What Your Day Looks Like

Montana Conservation Corps crews engage in a wide variety of projects across many different landscapes. Not all crews will serve on all types of projects. Crews may be deployed for natural disaster relief. Projects & Crew types may shift during the season. Below are some examples of what you could be doing in the field. 


Field Crews

Field Crews serve on conservation projects while camping together as a crew in locations throughout Montana, Wyoming, Idaho, and the Dakotas. Projects duties may include building or maintaining trails, treating or removing invasive species, building fences, operating chainsaws to reduce wildfire risks by thinning trees, among many other types of projects.  Field Crews are a great fit for anyone looking to get exposure to a variety of conservation initiatives.

Forestry Crews

Forestry crews offer opportunities to gain considerable field experience in a variety of Forest Service timber management activities.
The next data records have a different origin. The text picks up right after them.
DFT results

GGA-PBEsol run on Ni2As in P4/nmm finished: formation energy per atom = -0.26 eV/atom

Simulation summary

## Y₂PdZnAl₄ (No. 38)
DFT-PBEsol results
bulk resistivity at room temperature: 40.4 uOhm cm

## LaYCo2Ge2Si4 (Amm2)
rev-vdW-DF2 results
average DOS within approximately ±0.2 eV of the Fermi level: 0.330 states/eV per atom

First-principles data

WCr, (001) film, about 12 Å thick by hybrid DFT (HSE06) => density of states within about 0.2 eV of the Fermi level 0.665 states/eV per atom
Task: estimate the PET-OMat-S (machine-learned potential) result for NbW2B6 [R-3m].
Answer: cell volume per atom 9.0 Å3/atom

Q: What does AM05 give for Co$_3$CuAl$_4$ intermetallic [#123] (+1.2% uniaxial deformation along [100])?
A: The average DOS within approximately ±0.2 eV of the Fermi level is 0.415 states/eV per atom.

Q: What does optB88-vdW give for the sodium lead cobalt hydride NaPbCoH$_6$ [#216]?
A: The electron effective mass is 0.61 m₀.

Q: What does r2SCAN+D3(BJ) give for elemental fluorine (F) [#87]?
A: The a-axis length is 8.849 Å, the cell parameter along the c axis is 2.949 Å, the D$_{calc}$ is 2.186 g/cm^3, the mean distance to the closest neighbouring atom is 1.415 Å, the distance from fluorine to the closest atom in its first coordination shell is 1.415 Å and the distance from F to its farthest first-shell neighbor is 1.415 Å.
Experiment gives F2 (solid) a density of 1.9 g/cm³.

Task: estimate the hybrid DFT (HSE06) result for magnesium metavanadate (MgV$_2$O$_6$) [#162].
Answer: calculated E$_{gap}$ 2.99 eV

Task: estimate the DFT (PBEsol) result for Ag1 Al1 In1 Li1 S4 [#82] (under +1.5% shear between [001] and [100]).
Answer: strain-induced change in total energy 0.397 meV atom⁻¹ and τ 0.394 GPa

Task: estimate the DFT (r2SCAN) result for Nb2RuMo [P4/mmm].
Answer: D$_{calc}$ 9.788 g/cm^3, mean distance to the closest neighbouring atom 2.758 Å, a-axis length 3.192 Å, cell parameter along the c axis 6.376 Å and average of the 8 shortest interatomic distances from the Ru site 2.773 Å

Task: estimate the B1WC result for Al5 As5 Ga1 Sb1 [#25] (under +3% shear between [100] and [010]).
Answer: calculated E$_{gap}$ 1.69 eV

Q: What does hybrid DFT (HSE06) give for Ga1 H1 Si1 Sr1 [#156]?
A: The calculated E$_{gap}$ is 0.95 eV.

Task: estimate the PET-OMat-S (machine-learned potential) result for FeAu$_9$Cu$_2$ intermetallic [#123].
Answer: compression modulus 137 GPa

Q: What does SevenNet-0 (machine-learned potential) give for the copper nickel molybdenum oxide Cu$_2$NiMoO$_6$ [#146] (remark: without LO-TO splitting)?
A: The ω$_{max}$(Γ) is 688 cm⁻¹.

Q: What does PET-OMAD-S (machine-learned potential) give for Cu2HgSiS2Te2 [Fmm2]?
A: The cell volume per atom is 22.9 Å3/atom.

{"compound": "YAg5", "space_group": "F-43m", "method": "BLYP", "bulk elastic modulus [GPa]": 74}
{"compound": "BeS", "space_group": "F-43m", "system": "on the lattice of BeSe", "method": "HSE06 hybrid DFT", "calculated band gap [eV]": 4.41, "experimental value": "unstrained BeS (F-43m): band gap = 5.5 eV"}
First-principles data

* HfSi2S6 in P-31m: PET-MAD-S 1.6+D3(BJ) (machine-learned potential) GH 20.18 GPa, aggregate Young's modulus Y (VRH) 50.42 GPa, highest phonon frequency at q = 0 for the cell used in the calculation 483.1 1/cm, formation energy referenced to the P-3m1 phases of SiS2 and HfS2 87.30 meV/atom, Poisson's ratio νH in the Hill approximation 0.249
* Mn2Pb in P63/mmc: MACE-MPA-0 (machine-learned potential) E_f 0.5 eV atom⁻¹
* LaPtPdIn in R3m: DFT-r2SCAN a-axis lattice constant 4.644 Å, c-axis length 14.35 Å, ρ_calc 10.32 g cm⁻³, average nearest-neighbor distance 2.828 Å
* Ca4Sn6AlZn in P1: SOGGA (remark: doubtful: it includes the strain energy of another functional's geometry) E_f -0.5 eV atom⁻¹
* TiTaNbAl9 in Fmm2: DFT-r2SCAN atomic volume 16 A^3/atom
* SrCaZn in P4/nmm: DFT-r2SCAN a-axis lattice constant 4.960 Å, c-axis length 8.488 Å, ρ_calc 3.071 g cm⁻³, average nearest-neighbor distance 3.246 Å
* Li2MgI4 in C2/m: DFT-HSE06 theoretical energy gap 4.3 eV
* Ta2Zr2CN in P3m1: r2SCAN+SOC D(E) averaged from about 0.2 eV below to about 0.2 eV above EF 0.546 states/eV per atom
* ZnCu7 in Fm-3m: WC D(E) averaged from about 0.2 eV below to about 0.2 eV above EF 0.312 states/eV per atom
* PdRh2Pt in I-4m2: HSEsol theoretical energy gap 0.0 eV
* Ag3BiS4 in I-42m: r2SCAN+D4+SOC D(E) averaged from about 0.2 eV below to about 0.2 eV above EF 0.402 states/eV per atom
* ordered Cs2Mo0.5W0.5O2S2 in C2: LAK (remark: doubtful: it includes the strain energy of another functional's geometry) E_f -1.9 eV atom⁻¹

First-principles data

* orthorhombic Al₂SiO₅ [No. 63]: PET-MAD-S 1.6+D3(BJ) (machine-learned potential) bulk elastic modulus 230 GPa [observed: Al2SiO5 (sillimanite, Pnma): bulk modulus = 164 GPa (298 K)]
* rhombohedral In₇P₅As₂ [No. 160], +0.5% biaxial strain in the (0001) plane: PBE strain along the (0001) plane normal -0.277 %
* BiSi3 [Im-3m], +2% biaxial strain in the (001) plane, other dimensions held: LDA (VWN) (remark: doubtful) mean magnitude of the group velocity on the Fermi surface 8.780 10⁵ m/s
* monoclinic ZnNiSi₂O₆ [No. 15]: PBEsol net magnetization 0.2 μB/atom
* GeSnCSe [R3m], at 2 GPa: r2SCAN average volume per atom 19 Å^3/atom
* tetragonal Ga₄Sn₃Ge [No. 121]: PBEsol ρ 6.836 g/cc, average nearest-neighbour interatomic distance 2.688 angstrom, a-axis length 7.574 angstrom, lattice constant c 5.993 angstrom, ⟨d_NN⟩ (Ge site, 10-fold coordination) 3.116 angstrom
* trigonal GeBiSb₃Te₇ [No. 156]: rev-vdW-DF2 average volume per atom 32 Å^3/atom
* NiAs-type aluminum arsenide: MACE-MPA-0 (machine-learned potential) elastic-constant Debye temperature T_D 347.5 K [observed: AlAs (F-43m): Debye temperature = 416 K (single crystal)]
DFT results

- rock-salt TiN (Fm-3m), -3.6% uniaxial strain along [110], other dimensions held: DFT (PBEsol) electrical resistivity at 300 K 12.1 μΩ cm [measured: unstrained TiN (face-centred cubic, Fm-3m): resistivity = 21.7 μΩ cm]
- AuGa2 (Fm-3m), in the unit cell of AuAl2: DFT (r2SCAN) electrical resistivity at 300 K 9.0 μΩ cm [measured: unstrained AuGa2 (Fm-3m): resistivity = 13 μΩ cm (295 K, quoted from Jan et al.)]
- rock-salt ScP (Fm-3m), at 16 GPa: DFT (r2SCAN) electrical resistivity at 300 K 8.7 μΩ cm
- C15 Mo2Zr (Fd-3m), at p = 2.5 GPa: DFT (r2SCAN) electrical resistivity at 300 K 12.7 μΩ cm
- hcp Re (P63/mmc), -3% biaxial strain in the (10-10) plane: DFT (PBEsol) electrical resistivity at 300 K 14.4 μΩ cm [measured: unstrained Re (P63/mmc): resistivity = 19.3 μΩ cm (293 K, handbook value)]
- face-centered cubic lithium metal, ε_biax = +1.2% in the (110) plane: DFT (PBEsol) electrical resistivity at 300 K 9.5 μΩ cm [measured: unstrained Li (Im-3m): resistivity = 9.26 μΩ cm (given as conductivity)]
- B11 AgZr (P4/nmm), uniaxial [110] strain of +3.6%: DFT (PBEsol) electrical resistivity at 300 K 16.6 μΩ cm
- AlWMoNi (F-43m): DFT (PBEsol) electrical resistivity at 300 K 27.7 μΩ cm
- C2HfVW (R3m): DFT (PBEsol) electrical resistivity at 300 K 20.3 μΩ cm
- N3Sn (R-3m): DFT (PBEsol) (remark: doubtful) electrical resistivity at 300 K 65.9 μΩ cm
- rock-salt zirconium monocarbide (Fm-3m), at p = 2 GPa: DFT (PBEsol) electrical resistivity at 300 K 15.4 μΩ cm [measured: ZrC (Fm-3m) at ambient pressure: resistivity = 42 μΩ cm (298 K)]
- rock-salt scandium arsenide (Fm-3m), ε_biax = -1.2% in the (001) plane: DFT (r2SCAN) electrical resistivity at 300 K 15.9 μΩ cm [measured: unstrained ScAs (Fm-3m): resistivity = 219 μΩ cm (powder, 300 K, four-lead)]
- Mo2NbW (P2/m): DFT (PBEsol) electrical resistivity at 300 K 4.3 μΩ cm
- FeSi-type AlPt, at p = 6 GPa: DFT (PBEsol) electrical resistivity at 300 K 22.7 μΩ cm [measured: AlPt (cubic chiral B20 (FeSi type), P213) at ambient pressure: resistivity = 51 μΩ cm (single crystal, 300 K, electrical transport)]
- AgW3 (Pm-3m): DFT (PBEsol) electrical resistivity at 300 K 12.3 μΩ cm
- Cu (Fm-3m), +3% uniaxial strain along [111]: DFT (r2SCAN) electrical resistivity at 300 K 1.8 μΩ cm [measured: unstrained Cu (Fm-3m): resistivity = 1.72 μΩ cm (OFHC copper)]
- Lu (P63/mmc), at 4 GPa: DFT (r2SCAN) electrical resistivity at 300 K 46.2 μΩ cm [measured: Lu (hexagonal, P63/mmc) at ambient pressure: resistivity = 58.2 μΩ cm (290 to 300 K)]
- Al4Co (I4/m): DFT (PBEsol) electrical resistivity at 300 K 15.0 μΩ cm
- copper dialuminide (P-3m1), in the unit cell of NiAl2: DFT (r2SCAN) electrical resistivity at 300 K 4.0 μΩ cm [measured: unstrained CuAl2 (I4/mcm): resistivity = 6 μΩ cm]
- body-centered cubic niobium metal: DFT (r2SCAN) electrical resistivity at 300 K 19.2 μΩ cm [measured: resistivity = 15.2 μΩ cm (polycrystal, 273 K, handbook value)]
- CsCl-type GaRu, at p = 3 GPa: DFT (r2SCAN) electrical resistivity at 300 K 9.7 μΩ cm
- gamma-titanium aluminide (P4/mmm): DFT (PBEsol) electrical resistivity at 300 K 19.8 μΩ cm [measured: TiAl (phase not stated): resistivity = 48.5 μΩ cm (fused sample)]
- HfN3Zr2 (P-3m1): DFT (r2SCAN) electrical resistivity at 300 K 17.3 μΩ cm
- HfZrN2 (P-6m2): DFT (PBEsol) electrical resistivity at 300 K 14.9 μΩ cm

DFT results

HISS run on O dangling bond (backed by one Si) near the interface of SiO2 on Si(001), 3.8 Å into the amorphous SiO2 from interface 1, total charge 0, reaction: O-H + H′2 → O-H′ + HH′ (remark: one path at one site in one model; the reactants have a lower arrangement; the same calculation in HSE06 missed its lab check) finished: IS energy vs. isolated neutral passivated site + H₂(g) = 0.11 eV
HSE06 on r²SCAN geometries run on a-In–Ga–Zn–O with cation ratio In:Ga:Zn = 1:3:6, In atom (neighbours O at 2.05, 2.12, 2.15, 2.25 and 2.27 Å; nearest metal Zn at 3.01 Å; 2.6 Å from the defect) at an O vacancy (charge +1; the missing O was bonded to 3 In and 1 Zn; nearest metals In at 2.3 Å, Zn at 2.5 Å, In at 2.5 Å, In at 2.6 Å and In at 3.0 Å) (remark: not checked against measurements; a learned potential made the glass; it may ionize in a larger cell; this method's Ga and In couplings were 30 to 70% too small in two measured radicals; the isotropic part lacks core polarization; this form is never the stable one in HSE06) finished: isotropic hyperfine constant A_iso of ¹¹⁵In = 407 MHz, principal hyperfine parameter Aii of ¹¹⁵In (smallest in magnitude) = 398 MHz, intermediate-magnitude principal value of the ¹¹⁵In hyperfine tensor = 400 MHz, ¹¹⁵In A-tensor principal value (largest by absolute value) = 422 MHz
r2SCAN run on Σ55 (756)[11-2] symmetric tilt grain boundary in bcc Ta (remark: this method missed its lab check) finished: excess energy of the grain boundary per unit area = 1.468 J m⁻², excess volume per unit area = 0.12 Å
PBE0-D3(BJ)//ωB97X-D3(BJ) run on gaseous RuH⁻, triplet, anion of: ruthenium monohydride finished: electronic energy of the quintet relative to the triplet = 0.31 eV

Simulation summary

With rev-vdW-DF2, we obtain for the reaction Pt(Cp)* + H* → Pt* + CpH* on Si-terminated PtSi(011) (axes b < a < c) (remark: this method puts whole depositions too far uphill) a ΔrE for separately adsorbed species of 0.10 eV.

With HSE06-D3(BJ)//r2SCAN+rVV10, we obtain for the reaction [C4H9S]* + HfCp2Cl2 → Cl* + [C4H9S]Hf(C5H5)2Cl (HfCp2Cl2 = dichlorobis(cyclopentadienyl)hafnium) at a full inhibitor layer of butanethiol (bound by BuSH + OH* → C4H9S* + H2O; 3.3 per nm²), less one molecule per cell, on amorphous HfO₂ surface with an OH density of 6.7 nm⁻² (1.19 nm² periodic slab model) (remark: not checked against measurements; one patch of a glass that a learned potential made) an energy of the separated products relative to the separated reactants of 0.71 eV.

Calculations on the reaction Ti(N(CH3)2)3(NH2)(Cp)* + H* → Ti(N(CH3)2)2(NH2)(Cp)* + HN(CH3)2* on N/Ti-terminated TiN(100) with rev-vdW-DF2 (remark: this method puts whole depositions too far uphill) yield a ΔrE for separately adsorbed species of -1.88 eV.

With rev-vdW-DF2//r2SCAN+rVV10, we obtain for the reaction MoO2Cl2 → MoO2Cl* + Cl* at a full inhibitor layer of chlorotrimethylsilane (bound by SiMe3Cl → SiC3H9* + Cl*; 2.0 per nm²) on clean molybdenum (110) surface (1.54 nm² periodic slab model) (remark: not checked against measurements; the inhibitors move aside, over an unknown barrier) a reaction energy to the adsorbed products, relative to the separated reactants of -3.91 eV.

With optB88-vdW//rev-vdW-DF2, we obtain for the reaction Si(CH3)3(OC(CH3)(CHC(CH3)(O)))* → acac* + Si(CH3)3* on Ir(111) (acac: acetylacetonate) (remark: not checked against measurements) a ΔrE for separately adsorbed species of 0.04 eV.

Calculations on the reaction [C8H18O3P]* + Ru(tmm)(CO)3 → [C8H18O3P]Ru(tmm)(CO)2* + CO (Ru(tmm)(CO)3 = tricarbonyl(trimethylenemethane)ruthenium) at a full inhibitor layer of octylphosphonic acid (bound by OctPO3H2 + OH* → PC8H18O3* + H2O; 0.7 per nm²) on methylated amorphous SiO2 (a model of SiOCH), with 2.8 Si-CH3 and 1.4 OH per nm² (1.45 nm² cell) with rev-vdW-DF2//r2SCAN+rVV10 (remark: not checked against measurements; one patch of a glass that a learned potential made; the separated products may be too high; the slab may have a lower form) yield an energy of the separated products relative to the separated reactants of 1.25 eV.

Calculations on the reaction CH3C(O)CC(CH3)O* → CH3C(C)O* + CH3CO* on Ru/Si-terminated CsCl-type RuSi(110) with r2SCAN+rVV10//rev-vdW-DF2 (remark: not checked against measurements) yield a ΔrE for separately adsorbed species of 0.52 eV.

Calculations on the dissociation step *C₂H₅ → *CH₃ + *CH₂ on the (101̄1) facet of Ru with r2SCAN+rVV10//rev-vdW-DF2 (remark: not checked against measurements) yield a ΔrE for separately adsorbed species of -0.63 eV.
MoSeTe, sheet, double layer, interlayer rotation 180°, Te at the Se top site by rev-vdW-DF2 (remark: doubtful) -> VBM depth below vacuum 5.79 eV
GeScSbSe4, sheet, double layer, interlayer rotation 180°, Se at the Sb top site by PBE+D3(BJ) (remark: doubtful) -> VBM depth below vacuum 4.91 eV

Simulation summary

| Compound | Space group | System | Theory | Lowest ω_opt(Γ) (< 0 if imaginary) [cm-1] |
|---|---|---|---|---|
| rock-salt LiCl | Fm-3m | +1% uniaxial strain along [111] | GGA-PBE | 172.2 |
| ZrSiGe₂ | Amm2 | - | GGA-PBE | 68.78 |
| Au4NF | P-43m | at 5 GPa | PW91 | 22.06 |
| InGaSe₂ | R3m | - | PBE+D3(BJ) | 44.25 |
Computed values

When Mo$_5$Ge$_3$ in I4/mcm, tetragonal (face: (1 1 0), rich: Ge) is calculated with DFT (r2SCAN), the E$_{surf}$ of the energetically preferred (110) termination in the Ge-rich limit is 1.31 J m-2 and the work function Φ of the lowest-energy (110) surface termination at the Ge-rich limit is 4.77 eV.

Computed values

At the r2SCAN meta-GGA level, Mg2HgAs2 (space group P3m1) shows a median photon energy of the optical transitions of 2.833 eV.
At the HSE06+BSE level, antifluorite Mg2C shows a median photon energy of the optical transitions of 4.245 eV.
At the M08-SO level, BaSrCd2Bi2H2 (space group P4mm) (1 + 1 superlattice) shows a median photon energy of the optical transitions of 5.445 eV.
According to r2SCAN meta-GGA, InN (space group P42/mnm) has a median photon energy of the optical transitions of 3.805 eV.
According to r2SCAN meta-GGA, KNaTe (space group P4/nmm) has a median photon energy of the optical transitions of 5.324 eV.
According to SCAN+rVV10, TiSnO4 (space group P2/c) (1 + 1 superlattice) has a median photon energy of the optical transitions of 6.976 eV.
According to DFT (PBEsol), Mg3ZnSe2S2 (space group Pm) (2 + 2 superlattice) has a median photon energy of the optical transitions of 6.075 eV.
At the DFT (PBEsol) level, KInO2 (space group P63/mmc) shows a median photon energy of the optical transitions of 7.801 eV.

Calculated properties

compound	case	method	remark	result
W(NtBu)2(NMe2)2 adsorbed on Si(100)-(2×1), with one H on each dimer atom	intact molecule, surface coverage 0.42 nm^-2	r²SCAN+rVV10	-	closest nonbonded contact between adsorbate C and surface H 2.83 Å; largest change in d(C–H) from the free to the adsorbed molecule 0.011 Å
BF3 on the chlorinated monoclinic HfO2 (-111) surface (Cl: 2.3 terminal, 6.9 bridging per nm²)	intact molecule, surface coverage 0.76 nm^-2	r²SCAN+rVV10	-	adsorption-induced deformation energy of the surface 0.01 eV; adsorbate deformation energy 0.02 eV; ΔE_int of the deformed adsorbate and slab -0.36 eV; nonlocal dispersion contribution to the adsorption energy -0.15 eV; ΔE_ZPE on adsorption 0.02 eV; maximum harmonic frequency of the adsorbate 1457 cm-1
(Mg, O)-codoped zb-AlN (Mg on 2.08% of cation sites, O on 2.08% of anion sites)	σ = 0, single SQS configuration, Al47MgN47O	r²SCAN	not checked against measurements	lattice parameter a 4.375 Å
amorphous InGaZnO4 (cooled at 270 K/ps)	In atom (bonded to 6 O; 3.94 Å from the defect) at an O vacancy (charge +2; the missing O was bonded to 1 In, 1 Ga and 2 Zn; nearest metals In at 2.2 Å, Ga at 2.4 Å, Zn at 2.4 Å, Zn at 2.5 Å and In at 3.6 Å)	r²SCAN	not checked against measurements; a learned potential made the glass; without the cell's charged background, about 0.2 eV higher per unit of positive charge; with the core hole its sign may differ	In 1s BE shift (initial state only) vs. mean In BE of the defect-free film 0.53 eV; initial-state indium 1s core-electron binding energy minus that of the same atom without the defect 0.03 eV
short-circuited capacitor of tetragonal P4mm BaTiO3(001) with Ni-terminated NiAl(001) electrodes	BaO-terminated film of 17 cation planes, NiAl electrodes (CsCl structure) coherently strained to the film, sharp interfaces, monodomain	PBEsol on r²SCAN+rVV10 geometries	the same calculation in HSE06 missed its lab check	n-type SBH (polarization away from the interface) 0.54 eV; n-type SBH (polarization into the interface) 0.34 eV; hole injection barrier at the electrode from which the polarization points away 1.28 eV; hole injection barrier at the electrode to which the polarization points 1.48 eV
hydroxylated rutile SnO2(110), with 4.7 terminal OH and 4.7 bridging OH per nm², after replacing 9.3 OH per nm² by F	1.29 nm^2 surface supercell	r²SCAN+rVV10	from a provisional projection; sensitive to the slab's thickness	initial mean ICOHP of intact Sn–O backbonds, surface Sn later bonded to 1 added F -4.54 eV; mean ICOHP per intact Sn–O back bond in the modified surface, surface Sn carrying 1 added F -4.38 eV
amorphous indium-gallium oxide (3:1 In:Ga)	O atom (bonded to 2 In and 1 Ga at 1.84 to 2.20 Å), undefected host, quenched structure no. 3	r²SCAN with semicore states	such values missed their lab check; a learned potential made the glass	oxygen-17 quadrupolar coupling C_Q 5.86 MHz
amorphous SiO2 of low density	one NH3 molecule, at one cell's bottleneck, in a ring of 9 Si and 9 O atoms, centred 2.58 Å from the nearest atom of the undisturbed glass, closest contact H to O 2.24 Å	transition-state theory on r²SCAN+rVV10	not checked against measurements; the glass is a bond-switching model; uncertain by an order of magnitude or more; a real film may be far more permeable	base-10 logarithm of the gas permeability of that cell in mol/(m·s·Pa) at 200 °C in the dilute limit -13.6; base-10 logarithm of the gas permeability of that cell in mol/(m·s·Pa) at 400 °C in the dilute limit -13.8; base-10 logarithm of the gas permeability of that cell in mol/(m·s·Pa) at 900 °C in the dilute limit -13.8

First-principles data

CrSi2 (P4/mmm) | PBEsol (remark: not the ground state) | Debye temperature from elastic constants: 606.0 K; vs expt.: CrSi2 (P6222): Debye temperature = 793 K (single crystal, from elastic constants, from the single-crystal elastic constants of Nakamura)
BaCuSn2 (Cmcm) | r2SCAN | Debye temperature from elastic constants: 234.5 K
CdAt2 (I-42d) | r2SCAN | Debye temperature from elastic constants: 77.11 K
NaNbTe2 (P-6m2) | HISS+SOC | Debye temperature from elastic constants: 240.7 K
ZrPt3 (I4/mmm) | optB88-vdW | Debye temperature from elastic constants: 299.3 K
Ag2ZnBr2I2 (P1) | GFN1-xTB (tight binding) | Debye temperature from elastic constants: 116.2 K
Mg3Hg2S5 (I-4m2), lattice fixed to that of Mg3Hg2Se5 | PBEsol | Debye temperature from elastic constants: 244.5 K
Mn3Ni2IrSi6 (C2/m) | r2SCAN | Debye temperature from elastic constants: 456.9 K
SrCd2Sn2 (P2_1/m) | PBEsol | Debye temperature from elastic constants: 187.3 K
ZrMo5 (Cmmm) | r2SCAN | Debye temperature from elastic constants: 422.1 K
TiPt2Al (P4/mmm) | HISS | Debye temperature from elastic constants: 374.4 K
Pb3CdBi (P2_1/m), lattice fixed to that of In3CdBi | PBEsol | Debye temperature from elastic constants: 126.8 K
Zr6RuSe (P-1) | PBEsol | Debye temperature from elastic constants: 249.0 K
Bi2S3 (P2_1/m) | r2SCAN | Debye temperature from elastic constants: 145.5 K
Ti5Pb (Cmmm) | PBEsol | Debye temperature from elastic constants: 336.9 K
CrIr (P4/mmm) | PBEsol | Debye temperature from elastic constants: 496.0 K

{"formula": "TiVSb", "sg": "P-3m1", "xc": "GGA-PBE", "net spin moment [μB per atom]": 0.00}
{"formula": "ordered Cs₀.₅Rb₀.₅PaS₃", "sg": "P4/mmm", "xc": "r²SCAN+rVV10", "theoretical band gap [eV]": 1.48}
{"formula": "rutile-type ZrO2", "sg": "P42/mnm", "xc": "GGA-PBE", "theoretical minimum direct energy gap [eV]": 3.59, "measured": "ZrO2 (monoclinic, P21/c): smallest direct gap 5.3 eV (electron energy loss spectroscopy)"}
{"formula": "NaLiSi₃O₇", "sg": "Cc", "xc": "an optimally tuned hybrid (PBE-based)", "theoretical lowest direct band gap minus fundamental band gap from the optimally tuned hybrid [eV]": 0.18, "tuned percentage of short-range HF exchange [%]": 39.2, "⟨r²⟩ − ⟨r⟩² of the Wannier function used for tuning [Å²]": 1.04}
{"formula": "W2IrB6", "sg": "Cmcm", "xc": "r²SCAN", "volume [A^3/atom]": 9.4}
{"formula": "antifluorite Mg₂Pb", "xc": "r²SCAN", "shear modulus [GPa]": 33, "Young's modulus (Y) [GPa]": 78, "measured": "shear modulus 28.3 GPa, Young's modulus 68.2 GPa"}
{"formula": "AmNiBN", "sg": "P4/nmm", "xc": "r²SCAN", "shear modulus [GPa]": 86, "Young's modulus (Y) [GPa]": 217}
{"formula": "BaPbHgF₆", "sg": "P-6", "xc": "r²SCAN, harmonic", "lowest zone-center optical phonon frequency from r2SCAN (imaginary modes shown as negative) [cm-1]": 18, "r2SCAN wavenumber of the highest optical mode at Γ excluding the non-analytical term [cm-1]": 378, "minimum r2SCAN phonon frequency at cell-doubling zone-boundary points (negative if imaginary) [cm-1]": 11, "r²SCAN minimum phonon frequency (negative if imaginary, otherwise set to 0) [cm-1]": 0, "highest lattice vibrational frequency from the r2SCAN meta-GGA [cm-1]": 383, "average phonon frequency (r2SCAN) [cm-1]": 170}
Calculations on the (001) surface plane of Ca₂Pr₄Zn₃ intermetallic [I4/mmm] with r2SCAN yield a surface energy σ of 0.47 J/m2.

Calculations on 3R delafossite CuYO₂ with r2SCAN+rVV10 yield an incompressibility of 131 GPa.

With BSE on r2SCAN, we obtain for NOB₃F₁₀ [P1] a X-ray linear dichroism (XLD) at the oxygen K edge of 15.35 Mb and a BSE depth of the lowest-energy O K-edge XAS peak below the CBM of 8.5 eV.

Calculations on CaPt₂AuB (calcium platinum gold boride) [P4mm] with fully quasi-harmonic phonons in HSE06 (with r2SCAN's k-mesh correction) yield a full-QHA orientation-averaged linear expansion coefficient αL at 300 K with the HSE06 hybrid functional of 10.4 ppm/°C.

With strained cells' levels (r2SCAN, without spin-orbit coupling), we obtain for GaGe₂SbTe₆ [P3̄1c] a valence-band deformation potential of 1.6 eV.

With HSE06, we obtain for CsSnBi intermetallic [Imm2] a calculated bandgap of 1.09 eV.

Calculations on Ga₃La₂KGe₅As₄O₂ [P2/m] with r2SCAN yield an a-axis lattice thermal conductivity at 300 K (r2SCAN, phonon BTE) of 8.22 W/m·K, a κph(300 K) parallel to b from the Peierls–Boltzmann equation at the r²SCAN level of 8.85 W/m·K, a lattice thermal conductivity κL in the c direction at 300 K from the phonon BTE with the r2SCAN functional of 2.07 W/m·K, a thermal-conductivity-weighted median phonon mean free path at 300 K from r2SCAN BTE calculations of 35.5 nm, an isotopically pure average lattice thermal conductivity at 300 K (r2SCAN, BTE) of 6.52 W/m·K and a four-phonon scattering fraction for heat-carrying modes at 300 K from the Boltzmann transport equation with r2SCAN of 7.6 %.

With r2SCAN+rVV10, we obtain for As₂TeS₂ [C2] a density of 3.89 g/cm3 and an atomization energy per atom of 3.00 eV/atom.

Simulation summary

formula & space group & case & theory & result \\
\hline
TiGeO4 & Pmmm & Cl substituting for O (next to 1 Ge and 2 Ti), 1 in 24 & DD-r²SCANH & calculated energy gap between occupied and unoccupied states 2.007 eV; net μ$_{spin}$ per cell 1 μ_B; maximum local spin moment 0.627 μ_B \\
BiSb$_3$Se$_6$ & Cm & - & GGA-PBEsol & calculated energy gap between occupied and unoccupied states 0.056 eV \\
H$_2$HgNCl & Pmma & neutral N interstitial, 40-atom cell & HISS & calculated energy gap between occupied and unoccupied states 3.323 eV; net μ$_{spin}$ per cell 1 μ_B; maximum local spin moment 0.190 μ_B \\
Si$_8$C$_7$Ge & F$\bar{4}$3m & - & HSE & calculated energy gap between occupied and unoccupied states 0.000 eV \\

Projects duties may include Tree Species ID, Timber Stand Assessment, Tree Marking, Timber Sale Boundary Marking, Tree Planting, Silviculture Prescriptions, Reforestation Plot Surveying, Chainsaw Operations/Maintenance, Precommercial Thinning, Fireline/Fuelbreak Operations, and more.

Field and Fuels Crews

Trails and Fuels crews will likely have a high proportion of chainsaw use, fireline construction and other forest health monitoring activities. This may also include wildland fuels mitigation projects.

Wildland Restoration Teams

Wildland Restoration Teams collaborate with a diverse range of stakeholders (private, government, and non-profit) in order to achieve large scale land conservation efforts with rural communities throughout the state of Montana.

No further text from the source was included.